Aim of the task.
Answer these from the passage on MVCC.
(a) What does the abbreviation MVCC stand for?
(b) Which field points to the undo log record of the rollback segment of the current record item?
(c) What kind of lock is put on the row when transaction 1 changes its value?

(Quoted passage begins)

What is MVCC?

1. What is MVCC?

MVCC (Multi-Version Concurrency Control) is a method of concurrency control. Generally, in database management systems, it realizes concurrent access to databases.

2. How does MySQL implement MVCC?

The most basic row stored in InnoDB contains some additional storage information: DATA_TRX_ID, DATA_ROLL_PTR, DB_ROW_ID, and DELETE BIT.

DATA_TRX_ID marks the transaction id of the latest update to this row of records. Each time a transaction is processed, its value automatically increases by 1.
DATA_ROLL_PTR points to the undo log record of the rollback segment of the current record item. It is through this pointer that previous versions of data are found.
DB_ROW_ID: When InnoDB automatically generates a clustered index, the clustered index includes the value of this DB_ROW_ID; otherwise, it does not. This is used in indexes.
The DELETE BIT is used to identify whether the record has been deleted. Here, it is not a real deletion of data, but a marked deletion. The real deletion occurs when committing.

2.1 Initial insertion of data rows

F1 to F6 are the names of certain columns, and 1 to 6 are their corresponding data. The last three implicit fields correspond to the transaction number and rollback pointer of the row. If this data is just inserted, it can be considered that the ID is 1, and the other two fields are empty.

2.2 Transaction 1 changes the values of each field in the row

When transaction 1 changes the value of the row, the following operations will be performed:

Lock the row with an exclusive lock.

(Quoted passage ends)
(Record extracts begins)

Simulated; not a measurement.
{"formula": "K2Cu2NpSe4", "space_group": "C2/m", "property": "orbital make-up of the electronic states", "method": {"name": "r²SCAN+rVV10, with Löwdin's projections of the states", "program": "our DFT code", "known_error": "In our tests on 61 crystals, our DFT code and VASP agreed within 0.05 eV on a centre and 1 point on a share nine times in ten, but another choice of orbitals often changes a share by 10 to 60% of itself, and typically moves a centre by 0.1 eV, or by 0.3 for an early metal's d and 0.7 for a metal's p."}, "notes": ["Our DFT code projects the states on free atoms' orbitals, made orthogonal by Löwdin's method, and our own script averages over energy, so counts and shares are approximate.", "A shell's centre is the mean energy of the middle 80% of its filled states, over all its element's atoms, and its marks are the means around their 10% and 90% points. Its count includes its share of the bonds, so a formally empty shell has one too.", "Energies are from the valence-band top, and states are counted down to −12 eV, or −17 for K 3p, Np 6d and Se 4p. A shell may have gaps between its marks, so its centre is a mean and needn't be a level. Weight in a distant band can pull a mark far out, and the centre too.", "In reality the 5f states of Np are much changed by spin–orbit coupling and by correlation, which are left out, so their figures are only a rough guide.", "The shares of the highest filled and the lowest empty state are means over any states that are degenerate with them. Those within 0.3 eV can differ, since a flatter band nearby can outweigh that state.", "The rest of the states lies in shells that aren't named, such as most elements' outer s, or in no orbital, as between the atoms. Most metals' empty p shells aren't projected on, so their neighbours' counts and shares take in part of that weight.", "The d shell of Np is wide enough to take in part of the neighbours' states, so its weight in the filled states can be too high.", "These states are calculated without spin–orbit coupling, which would split Se 4p.", "The remaining notes are on the crystal's structure and ground state.", "A partly filled 5f shell has several states in r²SCAN, and a calculation can end in one that is up to 0.1 eV per atom above the lowest, with another gap and another ranking of the magnetic orders.", "The ground state's moments on neptunium are the spins alone, without the orbital moments that spin–orbit coupling brings. The real moments on neptunium, and their order, may be quite different, or they may vanish.", "r²SCAN puts the filled 5f levels of neptunium too high and the empty ones too low, so the real gap may be much wider than r²SCAN's.", "r²SCAN+rVV10 can choose the wrong magnetic order, or give one to a crystal that really has none."], "caution": "The crystal's structure or ground state is in some doubt; see the notes after the results.", "structure": {"cell": {"a": 14.753, "b": 4.066, "c": 7.793, "beta": 109.86}, "sites": [["K", "4i", 0.1354, 0, 0.5627], ["Cu", "4i", 0.3174, 0, 0.0113], ["Np", "2a", 0, 0, 0], ["Se", "4i", 0.2011, 0, 0.1812], ["Se", "4i", 0.4788, 0, 0.2396]], "relaxed_in": "r²SCAN+rVV10", "starting_structure": "a calculated one from the Alexandria database"}, "values": {"filled_shells": {"K 3p": {"electrons_per_atom": 6.0, "centre_eV": -14.42, "lower_mark_eV": -14.6, "upper_mark_eV": -14.1}, "Cu 3d": {"electrons_per_atom": 9.7, "centre_eV": -2.15, "lower_mark_eV": -3.6, "upper_mark_eV": -0.9}, "Np 6d": {"electrons_per_atom": 2.4, "centre_eV": null, "lower_mark_eV": null, "upper_mark_eV": -1.4}, "Np 5f": {"electrons_per_atom": 4.0, "centre_eV": -1.27, "lower_mark_eV": -2.5, "upper_mark_eV": -0.7}, "Se 4p": {"electrons_per_atom": 4.8, "centre_eV": -3.06, "lower_mark_eV": -4.7, "upper_mark_eV": -1.0}}, "shares_within_0.3_eV_of_the_valence_band_top_percent": {"Se 4p": 47, "Cu 3d": 41, "Np 5f": 7, "Np 6d": 3, "the rest": 2}, "shares_within_0.3_eV_of_the_conduction_band_bottom_percent": {"Np 5f": 77, "Se 4p": 13, "Cu 3d": 4, "Np 6d": 2, "the rest": 3}, "shares_of_the_highest_filled_state_percent": {"Se 4p": 50, "Cu 3d": 37, "Np 5f": 12, "the rest": 1}, "shares_of_the_lowest_empty_state_percent": {"Np 5f": 83, "Se 4p": 12, "Cu 3d": 2, "the rest": 3}}, "ground_state": {"method": "r²SCAN+rVV10", "program": "our DFT code", "energy_above_hull_meV_per_atom": 0, "magnetic_order": "antiferromagnetic", "kind_of_order_is_decided_in_this_method": false}, "notes_on_the_results": {"notes": ["Part of Np 6d lies far down, among the s bands, which pull its lower mark down to −13.1 eV, and can pull its centre too, which comes out at −4.49 eV, so neither is given as a value.", "The highest energy at which K 3p holds most of the states is −14.26 eV, and the next band begins 0.40 eV above that.", "The remaining notes are on the crystal's structure and ground state.", "The magnetic order is undecided, since the lowest states are too close to rank with confidence.", "The gap depends on the order: in r²SCAN+rVV10 and on the same k-points, another state, with a net moment of 3.0 μB per formula unit, has a gap that is 0.10 eV narrower."]}, "run_times": {"this_property": ["Our DFT code, r²SCAN+rVV10 single point with density of states (18 atoms, 84 k-points, 448-point k-mesh for the density of states, spin-polarised): 4.0 min on 16 vCPUs (Intel Xeon)."]}}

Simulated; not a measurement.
{"formula": "K2AgAs3Se6", "space_group": "P2_1/c", "property": "point defect", "of": {"defect": "Ho on Ag's site"}, "method": {"name": "r²SCAN+rVV10 supercell at one k-point, searched from several starting structures in PBEsol, corrected for its size, and set against HSE06's band edges, with the 4f electrons of Ho held in the core, as many as Ho³⁺ has", "program": "VASP 6.6.1, with our DFT code for the band edges and the permittivity, and pydefect 0.10.1 for the correction", "known_error": "This sort of defect wasn't checked systematically, but donors' levels deeper than 0.1 eV were 0.4 eV from measured ones on average, and anion vacancies' 0.6 eV; any level at which the 4f shell of Ho gains or loses an electron is missing, and so is any charge that needs one; formation energies were 0.5 eV off for Schottky and Frenkel pairs, nearly all in halides, and a like calculation of neutral oxygen vacancies was 0.8 eV off."}, "notes": ["Charges from +2 to 0 were calculated, in a supercell of 96 atoms whose images lie 14.7 Å apart. There, at one mean-value k-point, away from Γ, VASP relaxed eleven defect structures with PBEsol, and then, with r²SCAN+rVV10, the best at each charge that the defect held. A relaxation stops, often at its first step in the second functional, once it is predicted to gain under 4 meV more in the first or 8 meV in the second, and that gain is counted. One that runs out of steps may have up to 50 meV left. The size correction (after Kumagai and Oba) uses a static permittivity of 8.9 to 11.8 by axis.", "Only the nearest neighbours are listed, so longer bonds may be left out.", "The remaining notes are on the crystal's structure and ground state.", "r²SCAN+rVV10 puts Cu's and Ag's filled d levels too high, so such a compound's gap is typically 0.6 to 1.1 eV too narrow, and can close."], "caution": "Some of these results are doubtful; see the notes after them.", "structure": {"cell": {"a": 12.598, "b": 7.504, "c": 17.93, "beta": 127.96}, "sites": [["K", "4e", 0.0846, 0.1175, 0.2399], ["K", "4e", 0.2813, 0.6331, 0.6133], ["Ag", "4e", 0.0266, 0.0097, 0.4269], ["As", "4e", 0.2816, 0.0919, 0.6575], ["As", "4e", 0.3341, 0.558, 0.3699], ["As", "4e", 0.3863, 0.169, 0.5066], ["Se", "4e", 0.0889, 0.2234, 0.056], ["Se", "4e", 0.1527, 0.6924, 0.229], ["Se", "4e", 0.2158, 0.0943, 0.9196], ["Se", "4e", 0.2522, 0.5844, 0.959], ["Se", "4e", 0.3839, 0.2098, 0.8142], ["Se", "4e", 0.4582, 0.2426, 0.6644]], "relaxed_in": "r²SCAN+rVV10", "starting_structure": "a measured one from the Crystallography Open Database"}, "values": {"host_band_gap_eV": 2.14, "stable_charges": [2, 0], "further_charges_may_be_stable": true, "transition_levels": [{"charges": "+2/0", "above_valence_band_eV": 0.72, "below_conduction_band_eV": 1.41}], "formation_energy_with_fermi_level_at_valence_band_top_eV": {"+2": 0.43, "+1": 1.21, "0": 1.88}, "formation_energy_with_fermi_level_in_mid_gap_eV": 1.88, "growth_for_these_energies": {"favours_the_defect": "most", "chemical_potentials_from_elements_at_0_K_eV": {"Ho": -5.37, "Ag": -0.24}, "in_equilibrium_with": ["elemental As", "solid KAsSe₂ from the Materials Project", "solid As₂Se₃ from the Materials Project", "solid KHoSe₂ (structure by analogy)"]}, "capture_of_a_carrier": {"charge_before": 2, "captures": "electron", "zero_phonon_line_eV": 1.36, "relaxation_energy_eV": 0.56, "mean_phonon_energy_meV": 13, "huang_rhys_factor": 43.3, "classical_barrier_to_nonradiative_capture_eV": 0.28, "emission_peak_if_radiative_eV": 0.79, "emission_width_at_300_K_eV": 0.41}}, "ground_state": {"method": "r²SCAN+rVV10", "program": "our DFT code", "energy_above_hull_meV_per_atom": 0, "magnetic_order": "none"}, "notes_on_the_results": {"notes": ["Aligned by the mean electrostatic potential, HSE06's valence-band top lies 0.30 eV below r²SCAN+rVV10's, and its conduction-band bottom 0.27 eV above r²SCAN+rVV10's, whose gap is 1.57 eV with the supercell's settings. Unless it is said below, a deep level stays put while those edges move, so its depth changes by that edge's shift.", "The level (+2/0) takes more than one electron at once, but there the charge +1 lies 0.06 eV higher, so near that a negative U isn't shown.", "At a charge of +2, it has 5 Se at 2.70 to 3.08 Å, where Ag had 4 Se at 2.63 to 2.78 Å and 1 Ag at 3.08 Å (of which 1 Ag is now 3.36 Å away), and lies 0.6 Å off the site. At a charge of 0, it has 5 Se at 2.74 to 2.97 Å and 1 As at 3.01 Å, where Ag had 4 Se at 2.63 to 2.78 Å and 1 Ag at 3.08 Å (of which 1 Ag is now 3.38 Å away), and lies 0.5 Å off the site, and 2 Se atoms have moved 0.7 Å off their sites.", "At a charge of +2 the defect can capture an electron from the conduction-band bottom, which frees 1.36 eV. The atoms then move, by 7.9 amu^½ Å in mass-weighted distance, and give 0.56 eV to phonons, so the emission peaks at 0.79 eV. Of that relaxation, 0.08 eV is the correction for the cell's size, mostly for the ions' polarisation beyond it. The motion and its forces are only those within the cell. By the forces that set off that motion, the phonons' mean energy is 13 meV, and so the Huang–Rhys factor is 43. That makes the band 0.20 eV wide at half its height in the cold, and 0.41 eV at 300 K. The two states' parabolas cross 0.28 eV up, which is the classical barrier to capture without light. Any error in HSE06's gap passes into these energies. This capture is at the level (+2/+1), 0.78 eV above the valence-band top and 1.36 eV below the conduction-band bottom. That isn't among the levels above, since the state at a charge of +1 misses being stable by 0.06 eV where it comes nearest. In that state, with one unpaired electron and 59% of the atoms' spin on two As, it has 5 Se at 2.73 to 2.88 Å, where Ag had 4 Se at 2.63 to 2.78 Å and 1 Ag at 3.08 Å (of which 1 Ag is now 3.36 Å away), and lies 0.6 Å off the site. Stiff modes rule the phonons' mean energy, so the Huang–Rhys factor is a lower bound. This isn't the light of a transition within Ho's own d or f shells, which wasn't calculated. In our tests in GaN, this method's emission peaks were 0.15 to 0.9 eV too low.", "The 4f electrons of Ho are held in the core, so any band edge, level or trapping that they would bring is left out. No run was made at a negative charge, since the search stops where PBEsol shows no level of the defect's own for more electrons, so such a state isn't ruled out."]}, "run_times": {"this_property": ["Our DFT code, r²SCAN single point, 2 runs (48 atoms): 25 s (12 k-points) and 40 s (32 k-points) on 16 vCPUs (Intel Xeon).", "Our DFT code, r²SCAN single point with band energies, 4 runs (48 atoms): from 31 s (18 k-points, bands at 4 k-points) to 2.2 min (12 k-points, bands at 55 k-points) on 16 vCPUs, summing to 5.6 min.", "Our DFT code, HSE06 single point with band energies (48 atoms, 4 k-points, bands at 3 k-points): 1.8 h on 32 vCPUs (Intel Xeon).", "Our DFT code, r²SCAN DFPT Γ-point phonons, permittivity and Born charges with their ground state (48 atoms, 12 k-points, further k-points of its own for the field's response): 22 min on 16 vCPUs (Intel Xeon).", "pydefect, finite-size charge corrections, 10 runs: 2 to 3 s each on 4 vCPUs (AMD EPYC), summing to 26 s.", "Its runs, timed or not, include those on the perfect crystal, and any on an element, but not those behind its hull of competing phases."]}}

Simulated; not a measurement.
{"formula": "CaEuI4", "space_group": "P2/m", "property": "one free layer's structure and bands, and the energy to peel it off the crystal", "method": {"name": "r²SCAN+rVV10, with HSE06 for the gap that is marked so", "program": "our DFT code", "known_error": "Layers with moments or a Hubbard U are all but untested against measurement, and in our tests of r²SCAN+rVV10 on others its exfoliation energies lay within the wide scatter of measurements for three crystals and 35% under the one measurement for a fourth, the gaps of 11 monolayers were on average a fifth narrower than tunnelling spectra give on a substrate (which itself narrows them), and the ionisation energies of three dichalcogenides were within 0.15 eV of the usual values on a substrate, so that with the narrow gaps their affinities came out 0.4 to 0.6 eV too large, while wide-gap BN's ionisation energy was 1.5 eV too small. Those tests were all without HSE06."}, "notes": ["The layer's other figures leave out spin–orbit coupling.", "The free layer keeps the order of spins that it has within the crystal, and no other was tried.", "The shortest contact between the crystal's layers is I–I.", "The layer was relaxed with about 14 Å of vacuum between its images, keeping its symmetry, and wasn't tested for distortions or unstable vibrations. Its cell is converged to about 0.3% by its stress, with any steps made between relaxations in fixed cells.", "The space group and the ground state are the bulk crystal's, as are the sizes of the errors in the later notes, though their warnings about the method hold for the layer too.", "The remaining notes are on the crystal's structure and ground state.", "r²SCAN can make the volume of a compound of divalent Eu 5% too small.", "r²SCAN puts europium's filled 4f states too high, so the real gap may be much wider than r²SCAN's.", "With spin–orbit coupling a gap in r²SCAN+rVV10 is usually too narrow, so it needn't be nearer the real one than the gap without.", "r²SCAN+rVV10 can choose the wrong magnetic order, or give one to a crystal that really has none."], "caution": "Some of these results are doubtful; see the notes after them.", "values": {"exfoliation_energy_meV_per_Å2": 10.1, "exfoliation_energy_meV_per_atom": 61, "layer_band_gap_eV": 1.25, "layer_gap_is_direct": true, "layer_valence_top_at": "Γ", "layer_conduction_bottom_at": "Γ", "layer_band_gap_hse06_eV": 3.29, "layer_band_gap_with_spin_orbit_eV": 1.0, "layer_ionisation_energy_eV": 4.23, "layer_electron_affinity_eV": 2.98, "layer_magnetic_order": "ferromagnetic", "layer_net_moment_μB_per_formula_unit": 7.0, "layer_thickness_between_outermost_nuclei_Å": 3.63, "layer_strain_when_freed_percent": 0.0, "layer_spacing_in_the_crystal_Å": 7.01, "shortest_contact_between_layers_Å": 4.22}, "structure": {"free_layer": {"layer_group_in_its_standard_setting": "p2/m11", "cell": {"a": 4.557, "b": 7.918, "gamma": 90.0}, "columns": ["element", "x", "y", "height_Å", "moment_within_its_sphere_μB"], "atoms": [["Ca", 0.0, 0.0, 0.0, 0.0], ["Eu", 0.5, 0.5, 0.0, 6.93], ["I", 0.0, 0.3236, -1.814, -0.02], ["I", 0.5, 0.8419, -1.775, -0.01], ["I", 0.5, 0.1581, 1.775, -0.01], ["I", 0.0, 0.6764, 1.814, -0.02]], "relaxed_in": "r²SCAN+rVV10"}, "bulk_crystal": {"cell": {"a": 7.918, "b": 4.557, "c": 7.48, "beta": 110.5}, "sites": [["Ca", "1a", 0, 0, 0], ["Eu", "1e", 0.5, 0.5, 0], ["I", "2m", 0.2385, 0, 0.7426], ["I", "2n", 0.2421, 0.5, 0.2535]], "relaxed_in": "r²SCAN+rVV10", "starting_structure": "a calculated one from the Alexandria database"}}, "ground_state": {"method": "r²SCAN+rVV10", "program": "our DFT code", "energy_above_hull_meV_per_atom": 10, "magnetic_order": "ferromagnetic", "kind_of_order_is_decided_in_this_method": false}, "notes_on_the_results": {"notes": ["Where the edges lie is less sure than the gap, since other valleys may come close.", "In HSE06, by our DFT code, at the same positions and without spin–orbit coupling, the layer's gap is 3.29 eV. With divalent europium this gap depends on the code: VASP's is usually about 0.3 eV narrower than our DFT code's. The crystal's gap in HSE06 is 3.07 eV.", "In our DFT code's r²SCAN+rVV10, the layer's gap is 1.00 eV with spin–orbit coupling and 1.25 eV without. The run with the coupling was started with the spins along the layer's normal.", "The remaining notes are on the crystal's structure and ground state.", "The magnetic order is undecided, since the lowest states are too close to rank with confidence.", "The gap depends on the order: in r²SCAN+rVV10 and on the same k-points, another state, with opposed spins and no net moment, has a gap that is 0.10 eV wider."]}, "run_times": {"this_property": ["Our DFT code, r²SCAN+rVV10 single point, 9 runs (6 atoms, spin-polarised): from 15 s to 35 s (both of those: 60 k-points) on 4 vCPUs, summing to 3.4 min.", "Our DFT code, r²SCAN+rVV10 relaxation in a fixed cell, 3 runs (6 atoms, 15 k-points, spin-polarised, cell with vacuum, 4 steps): 9 to 22 s each on 16 vCPUs (AMD EPYC), summing to 46 s.", "Our DFT code, r²SCAN+rVV10 single point with band energies, 4 runs (6 atoms, 15 k-points, spin-polarised, cell with vacuum): from 20 s (bands at 44 k-points) to 25 s (bands at 59 k-points) on 16 vCPUs (AMD EPYC), summing to 87 s.", "Our DFT code, r²SCAN+rVV10 single point with band energies (6 atoms, 15 k-points, bands at 12 k-points, spin-polarised, cell with vacuum): 38 s on 4 vCPUs (Intel Xeon).", "Our DFT code, HSE06 single point with band energies (6 atoms, 18 k-points, bands at 9 k-points, spin-polarised): 32 s on 32 vCPUs (AMD EPYC).", "Our DFT code, HSE06 single point with band energies (6 atoms, 45 k-points, bands at 5 k-points, spin-polarised): 30 s on 16 vCPUs (AMD EPYC).", "Our DFT code, r²SCAN+rVV10+SOC single point with band energies, 2 runs (6 atoms, 15 k-points, cell with vacuum): 23 s (bands at 12 k-points) and 27 s (with a search for the band edges over many further k-points) on 16 vCPUs.", "Together these used 90 vCPU-minutes."]}}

(Record extracts ends)

Result below.
(a) Multi-Version Concurrency Control
(b) DATA_ROLL_PTR
(c) An exclusive lock